Assignment
Work out how many lines in the material below hold "triclinic", then give only that number.

Working data
Within DFT-PBEsol, a (001)-oriented film of NiGaO3 (about 9 Å thick ({0001} on the underlying hexagonal axes), with Al for the outermost Ga) is found to have a largest local spin magnetic moment μ_spin of 1.397 Bohr magnetons.
Within r2SCAN+D3(BJ)-ATM, the (11-20) surface of rhombohedral KPF6 (potassium hexafluorophosphate) (space group R-3, #148) (3.7 Å film) is found to have a CBM depth below vacuum of 1.00 eV.
Within DFT-PBEsol, tetragonal Li2RaSnSe4 (space group I-42m, #121) is found to have a C33 of 42.31 GPa, a C44 of 15.28 GPa, a ν (Hill average) of 0.293, an isotropic aggregate VP of 3.286 km s⁻¹, a transverse elastic wave velocity in the polycrystal of 1.777 km s⁻¹ and a Debye characteristic temperature from elastic data of 196.1 K.
A Zn dopant on a Ga site (Zn_Ga) (7-fold site) in triclinic Ca3Ni3Ga8 (space group P-1, #2) (1 in 16) was studied in r2SCAN+rVV10, where its electronic density of states near the Fermi level (within about 0.4 eV) equals 0.328 states/eV per atom.
Within DFT (r2SCAN), the rhombohedral Hf2AlN(11-20) surface (space group R-3m, #166) (4.7 Å film) is found to have an electronic density of states near the Fermi level (within about 0.2 eV) of 0.473 states/eV per atom.
the monoclinic Ca2AuGe2(010) surface (space group C2/m, #12) (6.6 Å film) was studied in r2SCAN+SOC, where its work function equals 3.66 eV.
Within DFT-PBEsol, monoclinic Li2MnTeO6 (space group C2, #5) is found to have a magnetic moment of 0.30 μB/atom.
A neutral Bi-on-Te antisite (Bi_Te) (next to 1 Bi, 1 Ge and 2 Sb) in monoclinic GeBiSbTe4 (space group P2, #3) (28-atom cell, from the pure elements) was studied in hybrid DFT (HSE06) (remark: doubtful: it includes the strain energy of another functional's geometry), where its E_f equals 0.57 eV.
Within hybrid DFT (HSE06), a Zn dopant on a Li site (Zn_Li) (site 2 of 2) in triclinic CsLi2YBr6 (space group P1, #1) (1 in 6) is found to have an energy of substitution of 3.24 eV.
the cubic Sc2IrCo(110) surface (space group Fm-3m, #225) (11.1 Å film) was studied in optB88-vdW (remark: doubtful: it includes the strain energy of another functional's geometry), where its E_surf equals 2.17 J m⁻².
Within PBEsol+SOC, the (111) surface of cubic UAl3 (uranium trialuminide) (space group Pm-3m, #221) (9.7 Å film) (remark: not the ground state; doubtful) is found to have a computed energy band gap of 0.00 eV. When bulk UAl3 (Pm-3m) is measured, the band gap is 0 eV (a metal, no gap).
the tetragonal HfZrBi(110) surface (space group I4mm, #107) (10.6 Å film) was studied in r2SCAN+SOC, where its electronic density of states near the Fermi level (within about 0.2 eV) equals 1.081 states/eV per atom.
V6IrRh3 (space group Amm2) was studied in DFT-PBEsol, where its formation energy from the elements equals -0.27 eV per atom.
Within HSE12s, the monoclinic CuCdGaS3(010) surface (space group Cm, #8) (7.7 Å film) is found to have an ionization potential of 6.23 eV.
Within hybrid DFT (HSE06), CsCl-type osmium monosilicide is found to have an electronic density of states near the Fermi level (within about 0.4 eV) of 0.104 states/eV per atom.
the hexagonal CaCuSb(11-20) surface (space group P63/mmc, #194) (4.4 Å film) was studied in MACE-MPA-0 (machine-learned potential), where its E_surf equals 0.80 J m⁻².
Na4SnSe4 (space group P-421c) was studied in hybrid DFT (HSE06), where its computed energy band gap equals 2.50 eV. In experiments on Na4SnSe4 (tetragonal), the band gap is 2.17 eV (single crystal).
Within MACE-MPA-0 (machine-learned potential), rhombohedral Ga3B2NP4 (space group R3m, #160) is found to have a C44 of 40.64 GPa, a ν (Hill average) of 0.280, a Vickers hardness (empirical model) of 6.460 GPa, an isotropic aggregate VP of 5.863 km s⁻¹, a transverse elastic wave velocity in the polycrystal of 3.241 km s⁻¹ and a Debye characteristic temperature from elastic data of 435.6 K.
The (001) surface of Rh5NiIn6 (space group P2/m) (6.8 Å film) was studied in DFT (r2SCAN), where its average nearest-neighbour interatomic distance equals 2.709 Å, its slab thickness between the outermost nuclei equals 4.849 Å and its shortest nearest-neighbor distance equals 2.631 Å.
Within DFT (r2SCAN), the tetragonal MnGe4Se5(110) surface (space group I4, #79) (12.3 Å film) is found to have a magnetic moment of 0.50 μB/atom.
Within HISS, LaPdGeN (space group P4/nmm) is found to have a computed energy band gap of 0.00 eV.
A 2D sheet of hexagonal Ni2SnTe2 (space group P63/mmc, #194) (3 layers) was studied in r2SCAN+rVV10, where its work function equals 5.07 eV.
Within hybrid DFT (HSE06), an Ag dopant on a Pt site (Ag_Pt) in tetragonal PtPd4InGe (space group P4/mmm, #123) (1 in 4) is found to have an electronic density of states near the Fermi level (within about 0.4 eV) of 0.209 states/eV per atom.
Within mBEEF, C substituting for N (next to 4 Hf and 2 W) in HfW3N2 (space group P4mm) (1 in 8) is found to have an electronic density of states near the Fermi level (within about 0.4 eV) of 0.331 states/eV per atom.
Within r2SCAN+rVV10, an Au dopant on a W site (Au_W) in monoclinic SrWO4 (strontium tungstate) (space group C2/c, #15) (1 in 4) is found to have a net μ_spin per cell of 3 Bohr magnetons and a largest local spin magnetic moment μ_spin of 0.595 Bohr magnetons.
Within DFT (r2SCAN), a neutral Ge vacancy (V_Ge) in tetragonal ordered RuGe0.5Sn0.5 (space group P4/mmm, #123) (32-atom cell) is found to have a mean outward relaxation of the nearest neighbours around the defect of 0.068 Å and a maximum atomic displacement in the host lattice of 0.123 Å.
monoclinic La6Cu3Zn10In2Ga9 (space group P2, #3) (far pair) was studied in HSEsol (remark: doubtful: the average over energy may be far from the value at the Fermi level itself, and can even change the other way), where its electronic density of states near the Fermi level (within about 0.4 eV) equals 0.316 states/eV per atom.
Within DFT (r2SCAN), Ni substituting for Pd (site 2 of 3) in Hf4RhPd3 (space group Pm) (1 in 12) is found to have a unit-cell edge length a of 5.371 Å, a b-axis length of 4.381 Å, a lattice parameter c of 6.167 Å, a ⟨dNN⟩ (dopant site, 11-fold coordination) of 2.843 Å and a volumetric strain based on volume per atom of -0.759 %.
Within PET-OMat-S (machine-learned potential), an In dopant on a Zn site (In_Zn) in hexagonal Hf3Pd3Zn2 (space group P63/mcm, #193) (1 in 8) is found to have an energy of substitution of 0.13 eV.
Cs2SiH6 (space group Fm-3m) was studied in PET-MAD-S 1.6 (machine-learned potential), where its average volume per atom equals 17.3 Å3/atom.
A neutral Hf vacancy (V_Hf) (site 1 of 4) in monoclinic ordered HfS0.75Se1.25 (space group Pm, #6) (24-atom cell) was studied in HSEsol (remark: doubtful: the cell, or its vacuum, may be too small for this result), where its computed largest energy gap near the Fermi level equals 0.921 eV and its computed energy separation between the highest filled and lowest empty states equals 0.270 eV.
Within MACE-MPA-0 (machine-learned potential), the tetragonal Pd4Cu5(110) surface (space group I4/mmm, #139) (22.6 Å film) is found to have an E_surf of 1.40 J m⁻².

Result of the task
2